Using knowledge of derivatives, what is $f(x)$ if $f'(x) = 4x + e^x$ with initial condition $f(0)=2$? How to solve this with knowledge of derivatives? Is it asking to solve this without using anti-derivatives?
 A: Integrate both sides to get $f(x)$ and the equation becomes 
$$f(x) = 2x^2 + e^x + c.$$
Put $x=0$ and $f(x=0)=2$ to get $c=1$. Substitute the value of $c$ and get 
$$f(x)=2x^2+e^x+1.$$
A: Probably this is the intention of the exercise: because $f'(x)=g(x)+h(x)$ then $f(x)=G(x)+H(x)+C$ for some constant $C$ where $G$ and $H$ are antiderivatives of $g$ and $h$ respectively.
I mean: "knowledge of derivatives" seems to me to search for such $G$ and $H$ with derivatives $g$ and $h$, knowing that if $f(x)=G(x)+H(x)+C$ then $f'(x)=g(x)+h(x)$.
Then for any valid pair $G$ and $H$ the constant $C$ is defined by the value $f(0)=2$.
A: You absolutely need antiderivatives here.
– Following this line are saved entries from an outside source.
Simulation summary

| formula | symmetry | system | method | remark | result |
|---|---|---|---|---|---|
| amorphous SiO2 with 4.1 OH per nm² | - | band of the bend of OH bonded to Si (the highest in wavenumber of 3 such; one mode per cell) at the reacting site before the step O-H* + Si(nPr)(OMe)3 → O-Si(nPr)(OMe)2* + MeOH, 1.5 nm² cell | DFT (PBEsol) | not checked against measurements; one small patch, and a learned potential made the glass | integrated IR absorption intensity per cell, polarised along the surface normal 10 km/mol |
| gas-phase ion-pair formation e⁻ + Ir(EtCp) → Ir⁻ + EtCp⁺ + e⁻ | - | - | CCSD(T)//ωB97X-D3(BJ) | not checked against measurements; some of this molecule's thresholds have a large triples correction; a ground state's spin is unsure | thermodynamic threshold energy at 0 K 9.45 eV |
| amorphous hydrogenated carbon (a-C:H) containing 36 at.% hydrogen (C96H54 model) | - | one CO molecule, passing through the 17-membered carbon ring at one cell's bottleneck, centered 1.63 Å from the nearest atom of the glass before gas insertion, closest approach O to H 2.03 Å | transition-state theory on r2SCAN+rVV10 | not checked against measurements; the glass is a bond-switching model; for the intact gas, which may also react with the glass; uncertain by an order of magnitude or more; a real film may be far more permeable | log₁₀[P/(mol m⁻¹ s⁻¹ Pa⁻¹)] (that cell, dilute gas, 25 °C) -45.4; log₁₀[P/(mol m⁻¹ s⁻¹ Pa⁻¹)] (that cell, dilute gas, 200 °C) -34.5; log₁₀[P/(mol m⁻¹ s⁻¹ Pa⁻¹)] (that cell, dilute gas, 400 °C) -28.9 |
| Ta_5 cluster adsorbed on a freestanding MoS2 monolayer with a top-side S vacancy concentration of 1/16 | - | most stable isomer not lying flat on the surface | r2SCAN+rVV10 | - | minimum Ta-Ta interatomic distance in the cluster 2.50 angstrom; minimum distance to surface S atoms 2.44 angstrom; q_B(cluster) 2.05 e; net spin magnetisation of the cluster by Hirshfeld partitioning 0.9 Bohr magnetons; cluster–substrate binding energy excluding the relaxation of the detached cluster (positive = bound) 8.15 eV |
| gaseous SiH3Ph | - | name: phenylsilane | ωB97M-V without VV10//ωB97X-D3(BJ) | not checked against measurements | static electronic polarizability (α_xx + α_yy + α_zz)/3 14.6 Å3 |
| amorphous InGaZnO4 with 6.9 OH per nm² | - | surface Zn atom (bonded to 4 O, and to O of the adsorbate; 2.5 Å below the adsorbate-free surface's top heavy atom) beside reacted CO (turned into CHO2 (with OH from the slab, on In and Zn)), coverage 0.86 per nm² | r2SCAN+rVV10 | one small patch, and a learned potential made the glass; the surface is metastable, as it has a lower form; other products may be lower | minimum Zn–O bond length 1.92 angstrom; Zn-O bond length (max) 2.09 angstrom; Zn–O bond length to the adsorbate 2.26 angstrom |
| silicon (100) surface, 2×1 dimer reconstruction, with one hydrogen atom on each dimer atom | - | reaction Hacac → acac* + H* (by O-H scission, opening one of the surface's Si-Si bonds; Hacac = acetylacetone (enol)), 1.18 nm² surface unit cell | r2SCAN+rVV10 | not checked against measurements | reaction energy with the products still adsorbed and the surface annealed, referenced to the separated reactants -0.55 eV |
| CH3C(CH)N adsorbate on CoSi2(111), Si-terminated | - | - | RPBE//rev-vdW-DF2 | the same calculation in rev-vdW-DF2 missed its lab check | formation energy referenced to gas-phase CH4, NH3 and H2 4.02 eV |
| TiO2 (rutile) | - | (111) film strained to 25% of the lattice mismatch with SnO2, space group C2/c, ideal rutile axes with a ≤ b | DFT (LDA) | not checked against measurements; its symmetry isn't settled; undoped rutile TiO2 comes out much too soft | ionic polarization calculated from formal charges 0.0 μC cm⁻² |
| H interstitial in an amorphous In-Zn mixed oxide (In:Zn = 1:1 by moles of metal) | - | - | DFT (r2SCAN) | a learned potential made the glass; the activation energy is too high, to judge by measurements | std. dev. over samples of the long-range hopping barrier from the deepest site, charge +1 0.15 eV |
| reaction Ru(CH3)Cp(CO)2* → Ru(CH3)(CO)2* + (Cp)* on Ru(0001) | - | - | rev-vdW-DF2 | it probably has a faster way to split; DFT didn't follow the whole path | Ru-C separation at the saddle point for the dissociating bond 2.17 angstrom; imaginary frequency of the transition state (magnitude, rigid slab) 60 cm^-1; net Bader charge on the adsorbate in the activated complex -0.79 e; E_ZPE(TS) − E_ZPE(IS) -0.08 eV |
| aqueous conversion of TaO(OH)3(H2O)2, C2F3O2⁻ and H⁺ into Ta(C2F3O2)(OH)4(H2O) plus H2O | - | ligand, in any protonation state: trifluoroacetate | PBE0-D3(BJ)/SMD//B3LYP-D4 with no outer waters and a literature proton hydration energy | not checked against measurements, and ωB97M-V/SMD's mean absolute error on binding constants is 8.1 log units | logarithm of the equilibrium constant (log_10 K) at 25 °C 7.3 |
| bare (110) face of RuAl | - | C atom (in C10H8Co; bonded to H, 2 C and Co; one of 8 alike) of reacted CoCp2 (split into C10H8Co (on Ru) and 2 × H (on Ru)), at a coverage of 1.00/nm² | RPBE ΔSCF on r2SCAN+rVV10 geometries | its lab check passed, but had no case like this; other products may be lower | C 1s core-level binding energy (CLBE, Fermi-level reference, aligned to one measured peak) 284.53 eV |
| gas-phase reaction AsMe2(iPr) → AsMe2 + iPr | - | - | a collision-limit estimate on PBE0-D3(BJ) | not checked against measurements | upper bound on log10(k∞/s⁻¹) at 200 °C -6.3; upper bound on log10(k∞/s⁻¹) at 300 °C -1.7; upper bound on log10(k∞/s⁻¹) at 400 °C 1.4 |
| ZnO (P63mc) with Nb on 2.78% of the Zn sites (1.2×10²¹ cm⁻³) | - | periodic array of neutral dopants, at the undoped r2SCAN lattice, site symmetry m, no spin-orbit coupling | LAK on r2SCAN geometries | not checked against measurements; another form is close in energy, and other methods may prefer it; one dopant per cell can't show mixed charge states | ratio of free-electron concentration to dopant concentration 1 |
| otherwise clean GaAs(001)-β2(2×4) | - | reaction C2H5* → H* + C2H4(g) (β-hydride elimination; the group's β H atom goes to a surface As atom that is bonded to its site) at a threefold atom at the trench's edge and the dimer atom that it bears (Ga-C2H5 and bare As), 2.55 nm² cell | transition-state theory on r2SCAN+rVV10 | not checked against measurements; the products lie above the transition state | base-10 logarithm of the barrier-crossing rate constant in s⁻¹ at 400 °C 3.0; base-10 logarithm of the barrier-crossing rate constant in s⁻¹ at 550 °C 4.8; base-10 logarithm of the barrier-crossing rate constant in s⁻¹ at 700 °C 6.1 |
| the product complex of the gas-phase ligand exchange SiH2I2 + Al(CH3)3 → SiHI2CH3 + AlH(CH3)2 | - | singlet | ωB97X-D3(BJ) | - | aluminum–hydrogen distance for the bond that the reaction forms 1.61 angstrom; Mayer bond order (MBO) of the Al–H bond created during the reaction 0.88 |
| wurtzite GaN | P63mc | O on N's site next to interstitial F, in its lowest form at each charge | DFT (r2SCAN) | not checked against measurements | V_rel (q = 0) 8.6 Å3; slope of the defect formation energy versus biaxial strain in the (001) plane (tensile positive) for charge state 0 -94 meV/%; strain derivative of the defect formation energy under uniaxial tension along [100], charge state 0 -32 meV/% |
| the gas-phase silylation BBr3 + SiH4 → BBr2SiH3 + HBr | - | - | transition-state theory with Eckart tunneling on CCSD(T)//ωB97X-D3(BJ) | not checked against measurements; its basis overbinds saddles with such heavy atoms, so the barrier is probably too low | common logarithm of the high-pressure limiting rate coefficient in cm³ molecule⁻¹ s⁻¹ at 100 °C -34.5; common logarithm of the high-pressure limiting rate coefficient in cm³ molecule⁻¹ s⁻¹ at 200 °C -29.9; common logarithm of the high-pressure limiting rate coefficient in cm³ molecule⁻¹ s⁻¹ at 300 °C -26.8; common logarithm of the high-pressure limiting rate coefficient in cm³ molecule⁻¹ s⁻¹ at 400 °C -24.6 |
| substitutional F on the O site in amorphous In-Zn-O (In:Zn = 2:1) | - | at an O site with original Zn–O bonds of 2.07 and 2.10 Å and In–O bonds of 2.17 and 2.32 Å, E_F at the CBM, referenced to ½F2 and ½O2 | DFT (r2SCAN) | a learned potential made the glass; not checked against measurements; one site in one model | E_form, charge state +1 -1.89 eV |
| SiHF adsorbed on Si-terminated ZrSi2(021) (axes c < a < b) | - | - | RPBE//rev-vdW-DF2 | the same calculation in rev-vdW-DF2 missed its lab check | formation energy referenced to gas-phase HF, SiH4 and H2 -1.44 eV |
| wurtzite AlN co-doped with Ca (8.33% of cation sites) and V (4.17% of cation sites) | - | zero external stress, single Al42Ca4V2N48 SQS cell, lowest-lying free (unconstrained) switching path found, 48-f.u. cell | r2SCAN+rVV10 | not checked against measurements | ferroelectric switching energy barrier 66.1 meV per formula unit |
| the reaction MoF6* + Al* → MoF5* + AlF* on Mo(110) | - | - | rev-vdW-DF2 | this method missed its lab check; an adsorbed state has a lower form, perhaps behind a barrier; the barrier may be too low, as DFT didn't follow the whole path | activation energy E_a (reference: reactants adsorbed separately) 0.25 eV |
| C2H4/C49-TiSi2(021) (Si-terminated, a < c < b) | - | - | r2SCAN+rVV10//rev-vdW-DF2 | the same calculation in rev-vdW-DF2 missed its lab check | adsorption energy, with more negative values meaning stronger binding -1.41 eV; formation energy ΔE_f with respect to gaseous CH4 and H2 1.21 eV |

You have to find the antiderivative of the function $f'(x)$ which will give you a family of functions that differ only by a constant. One of those functions is going to be the function you're looking for. Then, use the initial condition that you're given ($f(0)=2$) to determine the consonant of integration you get when you're done integrating $f'(x)$.
$$
f(x)=\int\left(4x+e^x\right)\,dx=2x^2+e^x+C,\\
f(0)=2\cdot0^2+e^0+C=2\implies
C=1.\\
\therefore\ f(x)=2x^2+e^x+1.
$$
A: The First  Fundametal Theorem of Integral Calculus asserts that the antiderivative of $4x+\mathrm e^x$ which takes the value $2$ at $x=0$ is the function
$$f(x)=2+\int_0^x(4tx+\mathrm e^t)\,\mathrm dt.$$
(The integral from $0$ is the antiderivative which vanishes at $x=0$).